▶ Work required:
Read the passage on the Wasp and its survivors, then decide whether each statement below agrees with it. For each one, answer yes or no and quote the deciding words exactly.
1. David McCampbell was still aboard another ship when the Wasp sank and never entered the water.
2. Benedict Semmes Jr. kept the sight of the shark to himself.
3. Michael Kernodle wrote that he knew what had caused the large hole.

==== Source text ====

It was only at the moment when the mission seemed bound to fail — at least, within the time I would be on board — that I realized how invested I had become in the Petrel’s finding the Wasp. It wasn’t only a sense of narrative closure I sought, although that was a part of it. I had by now read widely on the Wasp’s history, and was gripped by its stories and characters. There was David McCampbell, who survived the sinking by jumping into the water, and who subsequently became the most successful Navy fighter ace of the entire war. There was Benedict Semmes Jr., who later became a vice admiral; Semmes saw an eight-foot shark circling his group of survivors as they swam toward the U.S.S. Duncan but decided not to tell anybody, lest he cause a panic. (A wise decision: The shark left his group alone.) There was the indelible vision of the Wasp’s air officer, Michael Kernodle, who was in the water when he looked back at the carrier and realized that he could see all the way through the ship, from side to side.
“What caused this large hole I do not know, but it must have been the result of a terrific explosion,” Kernodle later wrote.

==== Supplied material ====

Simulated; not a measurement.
{"series": "Ti in place of Ir at the grain boundaries of IrAl (CsCl type)", "what_changes": "the boundary", "about": "These values are gathered from the members' own records, and the series may have further members that aren't given here. A pair of members is compared in the methods that have both. The methods disagree on it if two put it in opposite orders, each by more than any stated margin, and it's otherwise too close to tell if one is within that margin. Signs are counted likewise. A percentage is null where the mean size is within the margin. Agreement between methods doesn't show that they're right.", "quantities": [{"quantity": "segregation energy, in eV: the guest's lowest form at the boundary less its lowest in the bulk, so negative where it's bound", "methods_and_checks": ["r²SCAN relaxations, from a learned potential's search, with the other methods as single points on those structures, scaled to their own lattices. They're at 0 K, with one guest in a small periodic cell. A guest is kept to its named sort of site, in the bulk too, though it may prefer another. In our tests on 6 cases in conducting compounds, twice the area moved the lowest segregation energy by 0.03 eV on average (3% of the mean size, and at most 0.05 eV), and the change in the work of separation by 0.02 eV on average (2% of the mean size, and at most 0.03 eV). Harder searches on other potentials found a form over 0.05 eV lower, in the bulk or at the boundary, in 1 of 20 random cases, and on the faces in 1 of 20. The wider cells were of NiAl, RuAl and TiN, the searches were in those, ZrN and TaN, and neither had a silicide or an antisite. Too few measurements could be compared to pass or fail our segregation energies in conducting compounds. Against the only one, a loosely measured free energy in NiAl, r²SCAN bound the guest too strongly, by 438% of the measured size."], "members": [{"member": "Σ5 (310)[001] symmetric tilt boundary", "r²SCAN": -1.32, "PBEsol": -1.42, "RPBE": -1.33}, {"member": "Σ3 (111)[1-10] symmetric tilt boundary", "r²SCAN": -0.95, "PBEsol": -1.09, "RPBE": -1.03}], "agreement": {"margin": 0.05, "all methods": {"on_each_member's_sign": {"agree": 2, "disagree": 0}, "on_each_pair's_order": {"agree": 1, "disagree": 0}}, "PBEsol against r²SCAN": {"on_each_member's_sign": {"agree": 2, "disagree": 0}, "on_each_pair's_order": {"agree": 1, "disagree": 0}, "mean_difference": -0.12, "mean_absolute_difference_as_percent_of_the_mean_size": 10.6, "mean_absolute_difference_in_changes_between_members_as_percent_of_their_mean_size": 10.8}, "RPBE against r²SCAN": {"on_each_member's_sign": {"agree": 2, "disagree": 0}, "on_each_pair's_order": {"agree": 1, "disagree": 0}, "mean_difference": -0.045, "mean_absolute_difference_as_percent_of_the_mean_size": 4.0, "mean_absolute_difference_in_changes_between_members_as_percent_of_their_mean_size": 18.9}}}, {"quantity": "change in the ideal work of separation, in eV for each guest, when the boundary is parted into two free faces, with the guest in its lowest form on or just under either face", "methods_and_checks": ["r²SCAN relaxations, from a learned potential's search, with the other methods as single points on those structures, scaled to their own lattices. They're at 0 K, with one guest in a small periodic cell. A guest is kept to its named sort of site, in the bulk too, though it may prefer another. In our tests on 6 cases in conducting compounds, twice the area moved the lowest segregation energy by 0.03 eV on average (3% of the mean size, and at most 0.05 eV), and the change in the work of separation by 0.02 eV on average (2% of the mean size, and at most 0.03 eV). Harder searches on other potentials found a form over 0.05 eV lower, in the bulk or at the boundary, in 1 of 20 random cases, and on the faces in 1 of 20. The wider cells were of NiAl, RuAl and TiN, the searches were in those, ZrN and TaN, and neither had a silicide or an antisite. Too few measurements could be compared to pass or fail our changes to cohesion in conducting compounds. r²SCAN had the right sign for 0 of 2 guests that mechanical tests find to strengthen NiAl's boundaries, or for 2 of 2 with the guest left where the cut finds it. No other compound was checked."], "members": [{"member": "Σ5 (310)[001] symmetric tilt boundary", "r²SCAN": -0.73, "PBEsol": -0.79, "RPBE": -0.59}, {"member": "Σ3 (111)[1-10] symmetric tilt boundary", "note": "In r²SCAN the parted cell without a guest has another form that is 0.09 J/m² lower, or 3% of the clean work of separation. So its faces are metastable, and the value of a guest that disturbs them is unsure by up to about 0.3 eV.", "r²SCAN": -1.32, "PBEsol": -1.33, "RPBE": -1.22}], "agreement": {"margin": 0.05, "all methods": {"on_each_member's_sign": {"agree": 2, "disagree": 0}, "on_each_pair's_order": {"agree": 1, "disagree": 0}}, "PBEsol against r²SCAN": {"on_each_member's_sign": {"agree": 2, "disagree": 0}, "on_each_pair's_order": {"agree": 1, "disagree": 0}, "mean_difference": -0.035, "mean_absolute_difference_as_percent_of_the_mean_size": 3.4, "mean_absolute_difference_in_changes_between_members_as_percent_of_their_mean_size": 8.5}, "RPBE against r²SCAN": {"on_each_member's_sign": {"agree": 2, "disagree": 0}, "on_each_pair's_order": {"agree": 1, "disagree": 0}, "mean_difference": 0.12, "mean_absolute_difference_as_percent_of_the_mean_size": 11.7, "mean_absolute_difference_in_changes_between_members_as_percent_of_their_mean_size": 6.8}}}]}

====

▶ Response box:
1. No: "who survived the sinking by jumping into the water"
2. Yes: "decided not to tell anybody"
3. No: "What caused this large hole I do not know"